The “D” in ACID: Durability
This can be implemented via say a file write / hard drive call operation in the generalized atomicity framework.
Terminology
It seems from some online discussion boards (https://cs.stackexchange.com/questions/109248/whats-exact-definition-of-atomicity-in-programming) that the word “atomic” is precisely defined differently in different contexts, with the general informal meaning nevertheless clear. Thus, we need to redefine our terms properly.
Above, we were considering how to translate the concepts over to general code based on their definitions for databases. However, we now see that the definition of atomic as “all-or-none” conflicts with the word’s roots from the Greek language referring to the concept of “indivisibility”, as if the transaction should be treated by all others as a single unit. Instead, that indivisibility corresponds better to all-or-none plus isolation, since without isolation other threads will see intermediate states of supposedly indivisible units.
We also see that “atomic” is the only term out of all the ACID properties where the word’s roots conflict with the translated definition.

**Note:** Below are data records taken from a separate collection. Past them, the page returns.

Computed values

tetragonal (P42/nmc) HfO2 with Zr on 75% of the cation sites, with the dopants filling adjacent cation planes in turn, normal to the polar phase's b axis, stress-free, Zr24Hf8O64 cell by LDA (remark: the same calculation in r2SCAN+rVV10 missed its lab check) -> energy referenced to the polar Pca21 structure 24.6 meV per formula unit
germanium-doped tetragonal ZrO2 (P42/nmc) with 3.12% of cation sites taken by Ge and 1.56% of O sites empty without charge compensation, stress-free, Zr31GeO63 SQS supercell, one configuration by HSE06 on r2SCAN+rVV10 geometries (remark: the same calculation in r2SCAN+rVV10 missed its lab check) -> energy referenced to the polar Pca21 structure 13.9 meV per formula unit
monoclinic (P21/c) ZrO2 with Lu on 3.12% of the cation sites and Nb on 3.12% of the cation sites, stress-free, one quasi-random Zr30LuNbO64 cell by PBEsol (remark: not checked against measurements) -> energy referenced to the polar Pca21 structure -51.2 meV per formula unit
antipolar Pbca phase of ZrO2 with Gd and Ta substituted on 3.12% and 3.12% of the cation sites, respectively, stress-free, Zr30GdTaO64 SQS supercell, one configuration by PBEsol (remark: not checked against measurements) -> energy referenced to the polar Pca21 structure -11.8 meV per formula unit
cerium-doped Hf0.5Zr0.5O2, orthorhombic, space group Pbcn (No. 60), 3.12% cation-site doping, stress-free, Zr16Hf15CeO64 SQS supercell, one configuration by PBEsol (remark: not checked against measurements) -> energy referenced to the polar Pca21 structure 84.9 meV per formula unit
t-phase (P42/nmc) Hf0.5Zr0.5O2 with La and Ce dopants on 12.5% and 6.25% of the cation sites and compensating vacancies on 3.12% of the O sublattice, stress-free, Hf13Zr13La4Ce2O62 SQS supercell, one configuration by PBEsol (remark: the same calculation in r2SCAN+rVV10 missed its lab check; the polar phase is strongly distorted; the tetragonal cell is distorted, and is tetragonal only on average) -> energy referenced to the polar Pca21 structure -13.3 meV per formula unit
m-phase ZrO2 (P21/c) containing yttrium at 12.5% and molybdenum at 6.25% of all cations, stress-free, Zr26Y4Mo2O64 SQS supercell, one configuration by r2SCAN+rVV10 (remark: not checked against measurements) -> energy referenced to the polar Pca21 structure -20.7 meV per formula unit
t-phase (P42/nmc) ZrO2 with Al and Ga dopants on 3.12% and 3.12% of the cation sites and compensating vacancies on 1.56% of the O sublattice, stress-free, Zr30AlGaO63 SQS supercell, one configuration by PBEsol (remark: the same calculation in r2SCAN+rVV10 missed its lab check) -> energy referenced to the polar Pca21 structure -5.1 meV per formula unit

Calculated properties

DFT (PBEsol) predicts that Fe2GaN [P21] has a density of states within about 0.2 eV of the Fermi level of 0.632 states/eV per atom, a spin polarisation near the Fermi level of -55.20 % and a largest spin moment on one atom of 1.608 μB.

DFT (PBE) gives Ge2ZrTiO6 [I4mm, No. 107] an electron effective mass of 0.45 electron masses.

DFT (PBE) gives the (110) surface of B2 CoFe [Pm-3m] (6.0 Å film) a surface energy of 2.33 J/m².

Experiment gives MgGeO3 (phase not stated) a formation enthalpy of -1208.3 kJ/mol (298 K). AM05 predicts that magnesium metagermanate [C2/m, No. 12] (remark: doubtful: it includes the strain energy of another functional's geometry) has a formation energy of -2.14 eV per atom.

DFT-LDA gives a neutral tin vacancy (V_{Sn}) (next to 3 C) in Sn3Si5C4Ge4 [P3m1, No. 156] (48-atom cell, from the pure elements) (remark: doubtful: it includes the strain energy of another functional's geometry) a formation energy of 2.14 eV.

HSE06@PBE gives CdGeCl6 [R3, No. 146] a computed smallest direct gap of 3.809 eV.

DFT (PBE) predicts that PtPdGeSi [Pmc2_1, No. 26] has a volume of 16.0 Å³ per atom.

DFT (PBEsol) gives Cu2InAlO4 (010) [C2/m, No. 12] (4.6 Å film) a computed smallest direct gap of 0.461 eV.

Thus, we will redefine some terms as follows: the translation of atomicity for databases will instead be referred to as just “all-or-none,” while “atomic” will be all-or-none plus isolation. No other terms will be changed. Note that isolation cannot happen without all-or-none, since if a sequence fails and is not all-or-none then other threads will eventually see the intermediate changes that happened within the sequence before the failure, contradicting the definition of isolation.
Thus, there are two concepts that ACID transactions boil down to in general: all-or-none and atomic.
Language Blocks
We will now designate the ultimate goal of this project (at least, this specific stage and this specific project), as providing language constructs for offering all-or-none and atomic. In other words, to provide all-or-none and atomic blocks.

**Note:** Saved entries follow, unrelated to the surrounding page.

Calculated properties

1. ordered Cs₀.₅Rb₀.₂₅K₀.₂₅H (Cmmm): r2SCAN highest zone-centre vibration of the computed cell 790.0 cm⁻¹, energy of mixing from Rb3KH4 and Cs3KH4 in the Cmmm structure 13.90 meV/atom
2. Zn₂SrCl₆ (C2/m): PBEsol highest zone-centre vibration of the computed cell 355.6 cm⁻¹
3. α-tungstia (P4/ncc), biaxially strained by +1% in the (001) plane: MACE-MPA-0 (machine-learned potential) (remark: doubtful) highest zone-centre vibration of the computed cell 1027 cm⁻¹, energy relative to the unstrained cell 1.968 meV/atom, mean in-plane stress, positive in tension 3.051 GPa
4. BiAsS₃ (Pmn2₁): r²SCAN+D3(BJ) highest zone-centre vibration of the computed cell 371.1 cm⁻¹
5. VTiZr₂As₂ (Immm): PET-MAD-S 1.6 (machine-learned potential) highest zone-centre vibration of the computed cell 308.0 cm⁻¹, energy of mixing from ZrTiAs and ZrVAs in the I4/mmm structure -15.81 meV/atom
6. magnesium metastannate (MgSnO₃) (Amm2): rigid-ion Morse (force field) (remark: doubtful: it relaxed to a cell whose proportions differ from the given one's by over 8%) highest zone-centre vibration of the computed cell 866.1 cm⁻¹
7. ordered Ba₀.₅Sr₀.₅CaSb (I4mm): r2SCAN highest zone-centre vibration of the computed cell 222.7 cm⁻¹, energy of mixing from SrCaSb and BaCaSb in the I4/mmm structure 6.255 meV/atom
8. ZnRh₃Ca₂ (R3̄m): PET-OMat-S (machine-learned potential) highest zone-centre vibration of the computed cell 248.2 cm⁻¹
low-density a-InGaZnO4 model with ρ = 4.75 g·cm⁻³, O atom (bonded to 1 In, 1 Ga and 1 Zn; 3.42 Å from the defect) at an O vacancy (charge 0; the missing O was bonded to 1 In and 1 Ga; nearest metals In at 1.6 Å, Ga at 1.6 Å, In at 3.2 Å, Zn at 3.6 Å and Ga at 3.8 Å) by HSE06 on r2SCAN geometries (remark: such values missed their lab check; a learned potential made the glass) => ¹⁷O NMR quadrupolar coupling parameter C_Q 4.63 MHz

We ran DFT-PBE on the (10-11) surface plane of Ag-Al compound AgAl (R-3m, #166) (10.2 Å film) (remark: doubtful) and found that its mean density of states in a window of roughly ±0.2 eV centred on EF is 0.291 states/eV per atom. We ran rev-vdW-DF2 on a 2D slab of MgPbO2 (magnesium lead oxide) (P4mm, #99) (4 layers) and found that its average nearest-neighbor distance is 2.098 angstrom, its thickness d from the bottommost to the topmost atom is 15.42 angstrom and its mean interlayer distance is 4.611 angstrom. We ran DFT-r2SCAN on Nb3Mo3Al2C4 (niobium molybdenum aluminum carbide) (P-3m1, #164) and found that its a-axis lattice constant is 3.074 angstrom and its c-axis lattice parameter is 18.91 angstrom. When Si substituting for P (next to 3 Ga and 1 In) in InGaPAs (Cm) (1 in 8) is calculated with DFT-r2SCAN (remark: doubtful), the total spin moment per cell is 0.322 Bohr magnetons and the maximum atom-resolved spin moment is 0.025 Bohr magnetons. We ran optB86b-vdW on As substituting for Ge in A15 Nb3Ge (Pm-3n) (1 in 8) (remark: doubtful) and found that its mean density of states in a window of roughly ±0.4 eV centred on EF is 0.984 states/eV per atom. We ran DFT-r2SCAN on the NaNO2 (010) surface (Imm2, #44) (5.4 Å film) and found that its average nearest-neighbor distance is 1.518 angstrom, its vertical distance between the film's topmost and bottommost nuclei is 4.810 angstrom and its shortest interatomic distance is 1.237 angstrom. When the (010) surface of CoNiGeSi (Pmc21) (17.5 Å film) is calculated with DFT-PBE, the mean density of states in a window of roughly ±0.2 eV centred on EF is 0.363 states/eV per atom. We ran WC on the (001) surface of ZnSiO3 (C2/m) (5.5 Å film) and found that its IP is 7.07 eV.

Computed values

[r2SCAN+D4] Li2HfCl6 (lithium hafnium chloride) (R-3): shear modulus = 10 GPa, Young's modulus = 24 GPa
[r²SCAN] ZnBe2Se3 (Cc): density = 4.69 g/cm³, energy above competing phases = 14 meV/atom, cohesive energy = 3.67 eV/atom
[r²SCAN] Cu6Al19Se32 (P-4), (100) surface: surface energy = 0.61 J/m2
[r2SCAN+U] Mg4W3O14 (P-1): volume = 11.2 Å³/atom
[r²SCAN] TcFeAl2 (Fm-3m): formation energy = -0.28 eV/atom
[r²SCAN] YBe2 (Fd-3m): net magnetic moment = 0.00 μB/atom
[r²SCAN] ScRh2Ga (Fm-3m), neutral vacant gallium site (Va_Ga): change of the net moment by a vacancy = 0.00 μB
[r²SCAN] Ru2Ir2Cu (P-3m1), (0001) surface, slab: large: adsorption energy of H2O by r2SCAN = -0.44 eV
[a learned potential, on a structure that the potential relaxed and DFT didn't] Zr7Nb2P10 (C2/m): volume by a learned potential, on a structure that it relaxed and DFT didn't = 18.19 Å³ per atom, formation energy by a learned potential, on a structure that it relaxed and DFT didn't = -1.231 eV per atom, energy above rivals by a learned potential, on a structure that it relaxed and DFT didn't = 140 meV per atom
[r²SCAN] Sc18Hf4Zn41 (P3), neutral Hf vacancy, Hf-rich: formation energy = 0.27 eV
[HSE06] Zn2Mn3O8 (P6_3mc): computed least direct gap = 3.21 eV, density = 5.32 g/cm³, energy above competing phases = 16 meV/atom; vs measured: Zn2Mn3O8 (ordered spinel): density 5.06 g/cm³ (X-ray density)
[r2SCAN+rVV10] monoclinic hafnia (P2_1/c): net magnetic moment = 0.00 μB/atom
[r²SCAN] BaTi5O11 (barium pentatitanate) (P2_1/c), (001) facet (remark: perhaps lowered by a distortion): surface energy = 0.90 J/m2
[r²SCAN] AgHg2BS4 (I-42m), (102) surface: surface energy = 0.26 J/m2
[r²SCAN] Ti4GeN3 (R-3m): volume = 11.2 Å³/atom
[r²SCAN] Li2SrBr4 (P4122): bulk modulus = 20 GPa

We will now compare such constructs with already present language features that we suspect may already provide some of the functionality.
Comparison With Locks
Locks allow atomic modification of the status boolean of the lock. While this is not directly equivalent to atomicity of a sequence of statements, it could be an interesting question as to whether locks can be used to implement atomic blocks. But that is a question for the implementation section.
Comparison With Try-Catch Blocks
Based on a simple test with Repl.it, we can verify definitively that try-catch blocks are not all-or-none. (We used the following code. If all-or-none it will print 2, otherwise it will print 4. It printed 4.)
class Main {
public static void main(String[] args) {
// testing atomicity of try-catch block
int x = 2;
try {
x = 4;
throw new Exception();
}
catch (Exception e) {
// do nothing
}
System.out.println(x);
}
}
Implementation
Now, we discuss algorithms for implementing all-or-none and atomic blocks.
All-Or-None: Resetting Algorithm
The first optimization we can think of is: if we need to rollback a sequence of local memory writes, then we don’t need to do each in turn if we just revert back to the state before the sequence. This is doable since the state is controllable when the operations are local writes.
Isolation: Using Locks (Basic Algorithm)
The most obvious algorithm using locks to implement isolation could be to have a global lock and only allow one sequence to execute at a time. Of course, this can get very, very bad in terms of performance, so we will try to see if there is a better solution.
It remains to continue this.
First written June 24, 2020, then modified in August 2020, September 2020, and July 2021.